[EpiData-list] Value labels and variable labels in R

epidata-list at lists.umanitoba.ca epidata-list at lists.umanitoba.ca
Tue Jun 14 03:54:39 CDT 2011


Quick reply: yes, I agree it could be possible to hack something using attr() but as you hsay we would then need a suite of functions to work with this as they would not be used by the normal R functions. I've tried doing this sort of thing in the past, but never really found it to be satisfactory. 

David
--


On Mon, Jun 13, 2011 at 11:18:52PM +0200, epidata-list at lists.umanitoba.ca wrote:
> Hello EpiData (Dungeons & Dragons :-D) Masters,
> 
> I did read this post but after a second reply the messages get a little
> confused. So please forgive me if Im a little repetitive.
> 
> I see at least three types of labels:
> 
> 1. Data label
> 2. Variable label
> 3. Value label
> 
> Im not aware of any data label function in R.
> 
> In R, the variable label is the variable name, which is the charater vector
> on the top of the columns. So, if you have a dataset on object *data* and
> type
> 
> > labels(data) # It will returns the columns and rows names
> > colnames(data) # will return the same columns names as labels.
> 
> Value labels does not make sense in R, because labels are a discription of
> numeric values which represent categories.
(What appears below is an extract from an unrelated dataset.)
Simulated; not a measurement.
{"formula": "La6CrGe2S14", "space_group": "P1", "property": "surface energy and band edges", "of": {"face": "(0 1 0)", "terminations": ["S, with S at 0.61 Å and La at 1.12 Å beneath it as cut", "S, with S at 0.65 Å and La at 1.14 Å beneath it as cut"]}, "method": {"name": "r²SCAN on a slab, with HSE06 for the band edges that are marked so", "program": "dft", "known_error": "Magnets with a gap are untested, and on ten faces of other crystals ionisation energies were on average 0.8 eV too low in r²SCAN and 0.4 eV off in HSE06, and up to 1.7 and 1.1 too low."}, "notes": ["The slab was started in the crystal's magnetic order, and no other was tried at the face.", "The moments are sizes, for each element's outermost atoms, however deep those lie. Each is within a sphere whose radius is about 0.4 of its atom's shortest bond, so a change in that bond at the face changes the value by that alone.", "The cut breaks 13.1 La–S (2.95 to 3.12 Å) bonds per nm², for the two new faces together.", "The slab's two sides differ, so its energy and stress are their means, and any pair of numbers is in the order of the terminations.", "The slab's atoms weren't shaken in DFT, so any distortion that orders the orbitals at the face may have been missed. In our tests with a U on six faces whose ions have a choice of orbitals, shaking lowered two surface energies, by 12 and 23%.", "The slab is bare and stoichiometric. A learned potential (PET-OMat) chose its cut and starting positions, from which r²SCAN relaxed it, with its middle held. A reconstruction may have been missed.", "The remaining notes are on the crystal's structure and ground state.", "r²SCAN can choose the wrong magnetic order, or give one to a crystal that really has none."], "caution": "Some of these results are doubtful; see the notes after them.", "values": {"mean_surface_energy_J_per_m2": 0.61, "ionisation_energy_eV": [4.55, 4.48], "electron_affinity_eV": [3.8, 3.73], "ionisation_energy_hse06_eV": [5.38, 5.32], "electron_affinity_hse06_eV": [3.53, 3.46], "mean_tensile_surface_stress_averaged_over_directions_N_per_m": 1.6, "outer_atoms_move_out_from_slab_middle_A": [{"S": -0.03}, {"S": -0.08}], "moment_within_spheres_of_topmost_atoms_μB": [{"Cr": 3.29}, {"Cr": 3.34}], "their_moment_within_spheres_in_the_crystal_μB": [{"Cr": 3.37}, {"Cr": 3.37}]}, "structure": {"cell": {"a": 5.85, "b": 10.272, "c": 10.402, "alpha": 119.22, "beta": 90.44, "gamma": 90.03}, "sites": [["La", "1a", 0, 0, 0], ["La", "1a", 0.0014, 0.4138, 0.512], ["La", "1a", 0.0048, 0.8901, 0.409], ["La", "1a", 0.4951, 0.123, 0.7645], ["La", "1a", 0.4971, 0.6466, 0.8694], ["La", "1a", 0.5004, 0.5331, 0.2759], ["Cr", "1a", 0.7343, 0.7674, 0.6369], ["Ge", "1a", 0.0792, 0.4373, 0.9708], ["Ge", "1a", 0.587, 0.0988, 0.3058], ["S", "1a", 0.2143, 0.1021, 0.3088], ["S", "1a", 0.2259, 0.3582, 0.7474], ["S", "1a", 0.2292, 0.2863, 0.0451], ["S", "1a", 0.2288, 0.6631, 0.1139], ["S", "1a", 0.4853, 0.937, 0.8973], ["S", "1a", 0.5051, 0.8471, 0.4843], ["S", "1a", 0.5072, 0.5332, 0.5561], ["S", "1a", 0.707, 0.4335, 0.968], ["S", "1a", 0.7331, 0.8731, 0.1637], ["S", "1a", 0.7343, 0.2473, 0.2279], ["S", "1a", 0.7352, 0.1791, 0.5296], ["S", "1a", 0.963, 0.0017, 0.7235], ["S", "1a", 0.9635, 0.6853, 0.7889], ["S", "1a", 0.9833, 0.6, 0.3789]], "relaxed_in": "r²SCAN", "starting_structure": "a calculated one from the Materials Project", "slab": {"atoms": 138, "thickness_A": 26.9, "surface_cell": {"a": 10.4, "b": 11.7, "gamma": 89.6}}}, "ground_state": {"method": "r²SCAN", "program": "dft", "energy_above_hull_meV_per_atom": 0, "magnetic_order": "antiferromagnetic"}, "notes_on_the_results": {"notes": ["The surface energy isn't converged with thickness, or else the two slabs' spins or orbitals are in different states: a thinner slab gives 0.67 J/m².", "The surface stress isn't converged with thickness: a thinner slab gives 1.2 N/m.", "Another cut of this face, which the learned potential puts about as low or lower, wasn't calculated to the end or failed a check.", "The remaining notes are on the crystal's structure and ground state.", "The crystal's relaxation began in space group P3 with 23 atoms in the primitive cell, and didn't keep that symmetry.", "Without a U, the gap in r²SCAN of a compound with moments on an open d shell can be several times too narrow."]}, "run_times": {"this_property": ["The learned potential PET-OMat, first guess at the structure, which DFT may not use (46 atoms): 9 s on 4 vCPUs (Intel Xeon).", "The learned potential PET-OMat, screening and relaxations of candidate slabs, 4 runs: from 91 s (at most 96 atoms, 1 face) to 5.4 min (at most 200 atoms, 6 faces) on 16 vCPUs (AMD EPYC), summing to 14 min.", "r²SCAN single point, 19 runs (spin-polarised): from 44 s (46 atoms, 3×3×3 k-mesh) to 16 min (138 atoms, 9 k-points, cell with vacuum) on 16 vCPUs (AMD EPYC), summing to 83 min.", "r²SCAN single point, 10 runs (spin-polarised): from 2.8 min (46 atoms, 6×6×6 k-mesh) to 33 min (184 atoms, 24 k-points, cell with vacuum) on 32 vCPUs, summing to 2.6 h.", "r²SCAN relaxation in a fixed cell, 5 runs (spin-polarised, cell with vacuum): from 2.0 min (46 atoms, 9 k-points, 6 steps) to 8.5 min (92 atoms, 9 k-points, 7 steps) on 16 vCPUs (AMD EPYC), summing to 28 min.", "r²SCAN relaxation in a fixed cell, 4 runs (spin-polarised, cell with vacuum): from 4.8 min (138 atoms, 6 k-points, 9 steps) to 31 min (184 atoms, 12 k-points, 8 steps) on 32 vCPUs, summing to 59 min.", "r²SCAN single point with band energies, 5 runs (spin-polarised): from 22 s (46 atoms, 8 k-points, bands at 1 k-point) to 17 min (138 atoms, 9 k-points, bands at 14 k-points, cell with vacuum) on 16 vCPUs (AMD EPYC), summing to 44 min.", "r²SCAN single point with band energies (184 atoms, 24 k-points, bands at 14 k-points, spin-polarised, cell with vacuum): 41 min on 32 vCPUs (Intel Xeon).", "HSE06 single point with band energies (46 atoms, 8 k-points, bands at 3 k-points, spin-polarised): 3.2 min on 32 vCPUs (AMD EPYC).", "HSE06 single point, 3 runs (92 atoms, 4 k-points, spin-polarised, cell with vacuum): 14 to 36 min each on 16 vCPUs (AMD EPYC), summing to 68 min.", "Together these used 202 vCPU-hours.", "These runs were for 6 cuts of its faces together."]}}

Thus, these numbers are not
> really numbers, rather categories. Most importing functions transforms these
> into factors, which will make sense in most analysis functions.
> 
> What are value labels for? If you run a table analysis the labels comes in
> place of 1 or 2 or 99 or whatever values the labels should represent. R does
> it through the factors and their levels.
> 
> What are the variable labels for? If you run a table analysis the labels
> comes in marginals in place of the variables names (in this case as
> dimnames()) that could be something meaningless such as v22. However the
> table and other functions in R do not recognize labels wherever they are.
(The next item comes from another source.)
Pairs of noble gases missed our check against 26 curves of 14 pairs, which were fitted to the scattering of fast beams between 1954 and 1974, and mostly come from one review (Leonas, Sov. Phys. Usp. 15, 266 (1973)). At the middles of those curves, from 0.4 to 78 eV, r²SCAN's closest approach is off by a mean 5.4% (the mark was 5%, the signed mean is +3.7% and the worst 13%), CCSD(T)'s by 5.4% and the ZBL formula's by 9.7%. In its changes between pairs, of a mean 0.61 Å, r²SCAN is off by 21% (the mark was a third), with the right sign in 219 of the 222 over 0.1 Å.", "doubts": ["Some of these results are doubtful; see the notes after them."], "free_atoms_in_r²SCAN": {"Rb": {"spin": 1, "highest_filled_level_eV": -2.49}, "Rh": {"spin": 3, "highest_filled_level_eV": -4.94, "spin_in_other_methods": {"LDA": 1, "MP2": 1}}}, "energies_eV": [{"distance_Å": 0.3, "r²SCAN": 10081.5, "LDA": 10055.0, "PBE0": 10075.1, "ωB97M-V": 10080.9, "Hartree–Fock": 10095.9, "ZBL": 10297.3, "Kr–C": 9867.4, "Molière": 10439.0}, {"distance_Å": 0.35, "r²SCAN": 6804.6, "LDA": 6783.5, "PBE0": 6799.9, "ωB97M-V": 6804.8, "Hartree–Fock": 6816.3, "ZBL": 6905.8, "Kr–C": 6615.7, "Molière": 7317.1}, {"distance_Å": 0.4, "r²SCAN": 4834.9, "LDA": 4817.5, "PBE0": 4832.3, "ωB97M-V": 4835.9, "Hartree–Fock": 4849.8, "ZBL": 4793.1, "Kr–C": 4579.3, "Molière": 5290.1}, {"distance_Å": 0.45, "r²SCAN": 3415.3, "LDA": 3402.1, "PBE0": 3412.7, "ωB97M-V": 3415.5, "Hartree–Fock": 3422.4, "MP2": 3416.5, "CCSD(T)": 3417.9, "ZBL": 3419.3, "Kr–C": 3252.3, "Molière": 3909.9}, {"distance_Å": 0.5, "r²SCAN": 2443.6, "LDA": 2432.8, "PBE0": 2441.8, "ωB97M-V": 2443.9, "Hartree–Fock": 2449.6, "MP2": 2443.6, "CCSD(T)": 2444.9, "ZBL": 2494.5, "Kr–C": 2359.6, "Molière": 2937.1}, {"distance_Å": 0.6, "r²SCAN": 1359.4, "LDA": 1351.0, "PBE0": 1358.6, "ωB97M-V": 1360.1, "Hartree–Fock": 1365.7, "MP2": 1359.3, "CCSD(T)": 1360.4, "ZBL": 1398.8, "Kr–C": 1307.5, "Molière": 1715.3}, {"distance_Å": 0.7, "r²SCAN": 815.8, "LDA": 808.8, "PBE0": 815.4, "ωB97M-V": 816.6, "Hartree–Fock": 823.1, "MP2": 814.8, "CCSD(T)": 816.9, "ZBL": 826.7, "Kr–C": 763.7, "Molière": 1033.9}, {"distance_Å": 0.8, "r²SCAN": 502.3, "LDA": 496.4, "PBE0": 502.0, "ωB97M-V": 503.0, "Hartree–Fock": 509.8, "MP2": 501.4, "CCSD(T)": 503.4, "ZBL": 508.0, "Kr–C": 463.8, "Molière": 636.9}, {"distance_Å": 0.9, "r²SCAN": 306.9, "LDA": 302.2, "PBE0": 306.8, "ωB97M-V": 307.6, "Hartree–Fock": 313.5, "MP2": 305.8, "CCSD(T)": 307.7, "ZBL": 321.8, "Kr–C": 289.8, "Molière": 398.8}, {"distance_Å": 1.0, "r²SCAN": 187.2, "LDA": 183.4, "PBE0": 187.2, "ωB97M-V": 187.8, "Hartree–Fock": 193.1, "MP2": 186.0, "CCSD(T)": 187.9, "ZBL": 209.1, "Kr–C": 185.1, "Molière": 252.8}, {"distance_Å": 1.1, "r²SCAN": 115.5, "LDA": 112.2, "PBE0": 115.5, "ωB97M-V": 116.0, "Hartree–Fock": 121.0, "MP2": 114.2, "CCSD(T)": 115.9, "ZBL": 138.8, "Kr–C": 120.1, "Molière": 161.9}, {"distance_Å": 1.2, "r²SCAN": 71.92, "LDA": 69.0, "PBE0": 71.95, "ωB97M-V": 72.35, "Hartree–Fock": 77.23, "MP2": 70.65, "CCSD(T)": 72.36, "ZBL": 94.01, "Kr–C": 78.93, "Molière": 104.6}, {"distance_Å": 1.3, "r²SCAN": 44.87, "LDA": 42.2, "PBE0": 44.92, "ωB97M-V": 45.22, "Hartree–Fock": 50.04, "MP2": 43.56, "CCSD(T)": 45.27, "ZBL": 64.79, "Kr–C": 52.38, "Molière": 68.01}, {"distance_Å": 1.4, "r²SCAN": 27.71, "LDA": 25.22, "PBE0": 27.76, "ωB97M-V": 27.98, "Hartree–Fock": 32.74, "MP2": 26.34, "CCSD(T)": 28.05, "ZBL": 45.37, "Kr–C": 35.03, "Molière": 44.49}, {"distance_Å": 1.5, "r²SCAN": 16.69, "LDA": 14.36, "PBE0": 16.75, "ωB97M-V": 16.89, "Hartree–Fock": 21.58, "MP2": 15.28, "CCSD(T)": 16.98, "ZBL": 32.25, "Kr–C": 23.58, "Molière": 29.26}, {"distance_Å": 1.6, "r²SCAN": 9.642, "LDA": 7.454, "PBE0": 9.718, "ωB97M-V": 9.774, "Hartree–Fock": 14.39, "MP2": 8.194, "CCSD(T)": 9.871, "ZBL": 23.23, "Kr–C": 15.95, "Molière": 19.32}, {"distance_Å": 1.8, "r²SCAN": 2.479, "LDA": 0.525, "PBE0": 2.588, "ωB97M-V": 2.49, "Hartree–Fock": 6.966, "MP2": 1.002, "CCSD(T)": 2.611, "ZBL": 12.49, "Kr–C": 7.397, "Molière": 8.526}, {"distance_Å": 2.0, "r²SCAN": 0.015, "LDA": -1.764, "PBE0": 0.146, "ωB97M-V": -0.081, "Hartree–Fock": 3.794, "MP2": -1.477, "CCSD(T)": 0.057, "ZBL": 6.984, "Kr–C": 3.476, "Molière": 3.809}, {"distance_Å": 2.2, "r²SCAN": -0.564, "LDA": -2.182, "PBE0": -0.414, "ωB97M-V": -0.722, "Hartree–Fock": 2.294, "MP2": -0.637, "CCSD(T)": -0.344, "ZBL": 4.028, "Kr–C": 1.651, "Molière": 1.719}], "closest_approach": {"about": "The turning point of a head-on collision with that energy in the centre-of-mass frame, by interpolating each method's energies.", "values": [{"energy_eV": 1, "distance_Å": {"r²SCAN": 1.887, "LDA": 1.776, "PBE0": 1.896, "ωB97M-V": 1.885, "MP2": 1.8, "CCSD(T)": 1.886, "ZBL": 2.744, "Kr–C": 2.336, "Molière": 2.337}, "formulas'_errors_in_%_of_r²SCAN's_distance": {"ZBL": 45.4, "Kr–C": 23.8, "Molière": 23.9}, "of_the_methods_but_Hartree–Fock": {"spread_in_%_of_r²SCAN's_distance": 6.4, "against_ZBL": "all stop the atoms closer together"}}, {"energy_eV": 3, "distance_Å": {"r²SCAN": 1.776, "LDA": 1.702, "PBE0": 1.781, "ωB97M-V": 1.777, "Hartree–Fock": 2.089, "MP2": 1.721, "CCSD(T)": 1.783, "ZBL": 2.311, "Kr–C": 2.039, "Molière": 2.06}, "formulas'_errors_in_%_of_r²SCAN's_distance": {"ZBL": 30.1, "Kr–C": 14.8, "Molière": 16.0}, "of_the_methods_but_Hartree–Fock": {"spread_in_%_of_r²SCAN's_distance": 4.5, "against_ZBL": "all stop the atoms closer together"}}, {"energy_eV": 10, "distance_Å": {"r²SCAN": 1.594, "LDA": 1.558, "PBE0": 1.595, "ωB97M-V": 1.596, "Hartree–Fock": 1.696, "MP2": 1.57, "CCSD(T)": 1.598, "ZBL": 1.875, "Kr–C": 1.721, "Molière": 1.761}, "formulas'_errors_in_%_of_r²SCAN's_distance": {"ZBL": 17.7, "Kr–C": 8.0, "Molière": 10.5}, "of_the_methods_but_Hartree–Fock": {"spread_in_%_of_r²SCAN's_distance": 2.5, "against_ZBL": "all stop the atoms closer together"}}, {"energy_eV": 30, "distance_Å": {"r²SCAN": 1.384, "LDA": 1.367, "PBE0": 1.384, "ωB97M-V": 1.386, "Hartree–Fock": 1.421, "MP2": 1.375, "CCSD(T)": 1.386, "ZBL": 1.522, "Kr–C": 1.439, "Molière": 1.494}, "formulas'_errors_in_%_of_r²SCAN's_distance": {"ZBL": 10.0, "Kr–C": 4.0, "Molière": 8.0}, "of_the_methods_but_Hartree–Fock": {"spread_in_%_of_r²SCAN's_distance": 1.4, "against_ZBL": "all stop the atoms closer together"}}, {"energy_eV": 100, "distance_Å": {"r²SCAN": 1.13, "LDA": 1.124, "PBE0": 1.13, "ωB97M-V": 1.131, "Hartree–Fock": 1.142, "MP2": 1.128, "CCSD(T)": 1.131, "ZBL": 1.184, "Kr–C": 1.143, "Molière": 1.21}, "formulas'_errors_in_%_of_r²SCAN's_distance": {"ZBL": 4.7, "Kr–C": 1.2, "Molière": 7.1}, "of_the_methods_but_Hartree–Fock": {"spread_in_%_of_r²SCAN's_distance": 0.7, "against_ZBL": "all stop the atoms closer together"}}, {"energy_eV": 300, "distance_Å": {"r²SCAN": 0.905, "LDA": 0.901, "PBE0": 0.905, "ωB97M-V": 0.905, "Hartree–Fock": 0.909, "MP2": 0.904, "CCSD(T)": 0.905, "ZBL": 0.916, "Kr–C": 0.892, "Molière": 0.962}, "formulas'_errors_in_%_of_r²SCAN's_distance": {"ZBL": 1.2, "Kr–C": -1.3, "Molière": 6.4}, "of_the_methods_but_Hartree–Fock": {"spread_in_%_of_r²SCAN's_distance": 0.4, "against_ZBL": "all stop the atoms closer together"}}, {"energy_eV": 1000, "distance_Å": {"r²SCAN": 0.659, "LDA": 0.658, "PBE0": 0.659, "ωB97M-V": 0.659, "Hartree–Fock": 0.661, "MP2": 0.659, "CCSD(T)": 0.659, "ZBL": 0.663, "Kr–C": 0.649, "Molière": 0.707}, "formulas'_errors_in_%_of_r²SCAN's_distance": {"ZBL": 0.6, "Kr–C": -1.6, "Molière": 7.2}, "of_the_methods_but_Hartree–Fock": {"spread_in_%_of_r²SCAN's_distance": 0.3, "against_ZBL": "all stop the atoms closer together"}}, {"energy_eV": 3000, "distance_Å": {"r²SCAN": 0.469, "LDA": 0.4684, "PBE0": 0.4689, "ωB97M-V": 0.469, "Hartree–Fock": 0.4693, "MP2": 0.4688, "CCSD(T)": 0.4689, "ZBL": 0.4704, "Kr–C": 0.4623, "Molière": 0.4962}, "formulas'_errors_in_%_of_r²SCAN's_distance": {"ZBL": 0.3, "Kr–C": -1.4, "Molière": 5.8}, "of_the_methods_but_Hartree–Fock": {"spread_in_%_of_r²SCAN's_distance": 0.1, "against_ZBL": "all stop the atoms closer together"}}]}, "momentum_transfer_cross_section": {"about": "The classical scattering integral of 1 − cos θ over the impact area, at that energy in the centre-of-mass frame, by our own quadrature. A calculated curve counts only where it's positive, so the pair's attraction is left out. The nuclear stopping is the energy that the moving atom loses to one at rest, integrated over the impact area, and so is that area times half its loss in a head-on collision. It's for the elements' mean masses, and leaves out electronic stopping.", "values": [{"energy_eV": 100, "area_Å²": {"r²SCAN": 4.58, "LDA": 4.52, "PBE0": 4.58, "ωB97M-V": 4.59, "MP2": 4.56, "CCSD(T)": 4.59, "ZBL": 5.12, "Kr–C": 4.73, "Molière": 5.23}, "formulas'_errors_in_%_of_r²SCAN's_area": {"ZBL": 11.8, "Kr–C": 3.3, "Molière": 14.2}, "nuclear_stopping": {"Rb on Rh": {"energy_in_the_laboratory_eV": 183, "eV_Å²": {"r²SCAN": 415.0, "ZBL": 464.0}}, "Rh on Rb": {"energy_in_the_laboratory_eV": 220, "eV_Å²": {"r²SCAN": 500.0, "ZBL": 559.0}}}}, {"energy_eV": 300, "area_Å²": {"r²SCAN": 3.0, "LDA": 2.98, "PBE0": 3.0, "ωB97M-V": 3.01, "MP2": 3.0, "CCSD(T)": 3.01, "ZBL": 3.13, "Kr–C": 2.97, "Molière": 3.4}, "formulas'_errors_in_%_of_r²SCAN's_area": {"ZBL": 4.4, "Kr–C": -1.1, "Molière": 13.4}, "nuclear_stopping": {"Rb on Rh": {"energy_in_the_laboratory_eV": 549, "eV_Å²": {"r²SCAN": 817.0, "ZBL": 853.0}}, "Rh on Rb": {"energy_in_the_laboratory_eV": 661, "eV_Å²": {"r²SCAN": 984.0, "ZBL": 1030.0}}}}, {"energy_eV": 1000, "area_Å²": {"r²SCAN": 1.7, "LDA": 1.69, "PBE0": 1.7, "ωB97M-V": 1.7, "MP2": 1.7, "CCSD(T)": 1.7, "ZBL": 1.7, "Kr–C": 1.63, "Molière": 1.93}, "formulas'_errors_in_%_of_r²SCAN's_area": {"ZBL": 0.2, "Kr–C": -4.1, "Molière": 13.4}, "nuclear_stopping": {"Rb on Rh": {"energy_in_the_laboratory_eV": 1831, "eV_Å²": {"r²SCAN": 1540.0, "ZBL": 1540.0}}, "Rh on Rb": {"energy_in_the_laboratory_eV": 2204, "eV_Å²": {"r²SCAN": 1860.0, "ZBL": 1860.0}}}}, {"energy_eV": 3000, "area_Å²": {"r²SCAN": 0.885, "LDA": 0.882, "PBE0": 0.884, "ωB97M-V": 0.885, "MP2": 0.885, "CCSD(T)": 0.885, "ZBL": 0.894, "Kr–C": 0.861, "Molière": 1.01}, "formulas'_errors_in_%_of_r²SCAN's_area": {"ZBL": 1.0, "Kr–C": -2.7, "Molière": 14.5}, "nuclear_stopping": {"Rb on Rh": {"energy_in_the_laboratory_eV": 5492, "eV_Å²": {"r²SCAN": 2410.0, "ZBL": 2430.0}}, "Rh on Rb": {"energy_in_the_laboratory_eV": 6612, "eV_Å²": {"r²SCAN": 2900.0, "ZBL": 2930.0}}}}]}, "electronic_states": {"about": "In r²SCAN. The screening is the energy as a share of the bare nuclei's repulsion. The spin is the excess of electrons with one spin over those with the other, or 2S. Where S² is well over S(S + 1), the determinant mixes several spin states, and its spin needn't be the true ground state's. Other methods' spins are given where their lowest configuration's differs. A dipole is positive if the second atom's end is. The next configuration's energy is over the lowest's, and is given only where one that was run lies within 1 eV, other than by the coupling of its spins alone.", "values": [{"distance_Å": 0.3, "screening": 0.126, "electrons": "30 σ, 36 π, 12 δ, 4 φ", "spin": 0, "S²": 0.0, "highest_filled_level_eV": -1.34, "dipole_D": -2.66, "starts_tried": 12}, {"distance_Å": 0.35, "screening": 0.0993, "electrons": "31 σ, 36 π, 12 δ, 3 φ", "spin": 2, "S²": 2.0, "highest_filled_level_eV": -2.31, "dipole_D": 4.76, "next_configuration_eV": 0.75, "starts_tried": 19}, {"distance_Å": 0.4, "screening": 0.0807, "electrons": "32 σ, 36 π, 12 δ, 2 φ", "spin": 0, "S²": 1.0, "highest_filled_level_eV": -1.25, "dipole_D": -0.31, "spin_in_other_methods": {"LDA": 2, "PBE0": 2, "ωB97M-V": 2, "Hartree–Fock": 2}, "next_configuration_eV": 0.76, "starts_tried": 23}, {"distance_Å": 0.45, "screening": 0.0641, "electrons": "34 σ, 36 π, 12 δ", "spin": 2, "S²": 2.0, "highest_filled_level_eV": -2.84, "dipole_D": 0.24, "next_configuration_eV": 0.84, "starts_tried": 18}, {"distance_Å": 0.5, "screening": 0.051, "electrons": "34 σ, 36 π, 12 δ", "spin": 2, "S²": 2.0, "highest_filled_level_eV": -3.13, "dipole_D": -0.05,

> Thus importing variable labels would be of little use.
> 
> Im awere of two packages that have importing functions that bring together
> with the data the variable labels and transform the value labels into
> factors, and uses these variables labels at the analysis functions
> automatically. epicalc and rms. epicalc does through the
> label.var()functionand Im not really sure where the label is stored.
> rms (or perhaps Hmisc...
> not sure) package uses the label() function - not the labels() function -
> and store the labels as attributes of each variable. If you type for example
> 
> 
> > attr(data$v22) # the label should appear as one of the variable attributes
> such as 'Age' or 'Sex'.
> 
> Both packages uses these functions throughout all analysis functions and
> have functions to print a map of labels such as describe() and desc().
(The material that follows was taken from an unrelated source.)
[4.1048, 0.0, 8.2096], [4.1048, 2.0524, 10.262], [6.1572, 0.0, 10.262], [6.1572, 2.0524, 8.2096], [4.1048, 4.1048, 0.0], [4.1048, 6.1572, 2.0524], [6.1572, 4.1048, 2.0524], [6.1572, 6.1572, 0.0], [4.1048, 4.1048, 4.1048], [4.1048, 6.1572, 6.1572], [6.1572, 4.1048, 6.1572], [6.1572, 6.1572, 4.1048], [4.1048, 4.1048, 8.2096], [4.1048, 6.1572, 10.262], [6.1572, 4.1048, 10.262], [6.1572, 6.1572, 8.2096], [4.1048, 8.2096, 0.0], [4.1048, 10.262, 2.0524], [6.1572, 8.2096, 2.0524], [6.1572, 10.262, 0.0], [4.1048, 8.2096, 4.1048], [4.1048, 10.262, 6.1572], [6.1572, 8.2096, 6.1572], [6.1572, 10.262, 4.1048], [4.1048, 8.2096, 8.2096], [4.1048, 10.262, 10.262], [6.1572, 8.2096, 10.262], [6.1572, 10.262, 8.2096], [8.2096, 0.0, 0.0], [8.2096, 2.0524, 2.0524], [10.262, 0.0, 2.0524], [10.262, 2.0524, 0.0], [8.2096, 0.0, 4.1048], [8.2096, 2.0524, 6.1572], [10.262, 0.0, 6.1572], [10.262, 2.0524, 4.1048], [8.2096, 0.0, 8.2096], [8.2096, 2.0524, 10.262], [10.262, 0.0, 10.262], [10.262, 2.0524, 8.2096], [8.2096, 4.1048, 0.0], [8.2096, 6.1572, 2.0524], [10.262, 4.1048, 2.0524], [10.262, 6.1572, 0.0], [8.2096, 4.1048, 4.1048], [8.2096, 6.1572, 6.1572], [10.262, 4.1048, 6.1572], [10.262, 6.1572, 4.1048], [8.2096, 4.1048, 8.2096], [8.2096, 6.1572, 10.262], [10.262, 4.1048, 10.262], [10.262, 6.1572, 8.2096], [8.2096, 8.2096, 0.0], [8.2096, 10.262, 2.0524], [10.262, 8.2096, 2.0524], [10.262, 10.262, 0.0], [8.2096, 8.2096, 4.1048], [8.2096, 10.262, 6.1572], [10.262, 8.2096, 6.1572], [10.262, 10.262, 4.1048], [8.2096, 8.2096, 8.2096], [8.2096, 10.262, 10.262], [10.262, 8.2096, 10.262], [10.262, 10.262, 8.2096]]}, "relaxed_by_dft_angstrom": {"symbols": ["Ag", "Ag", "Ag", "Ag", "Ag", "Ag", "Ag", "Ag", "Ag", "Ag", "Ag", "Ag", "Ag", "Ag", "Ag", "Ag", "Ag", "Ag", "Ag", "Ag", "Ag", "Ag", "Ag", "Ag", "Ag", "Ag", "Ag", "Ag", "Ag",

> Describe is more rich and also returns some summaries of the variables. rms
> also has a datadist() function which is able to store at the R option() the
> distributions of variables values, which may be useful to set potential
> values in analysis tha your data is not representing (such as a bar plot
> that should range from 10 to 80 but your lowest and highest values are 12
> and 68).
> 
> But see, these variable labels will only work on analysis functions of
> epicalc if I use the importing function from epicalc - use() - and for rms
> if I use the rms importing functions - stata.get(), spss.get(), sas.get().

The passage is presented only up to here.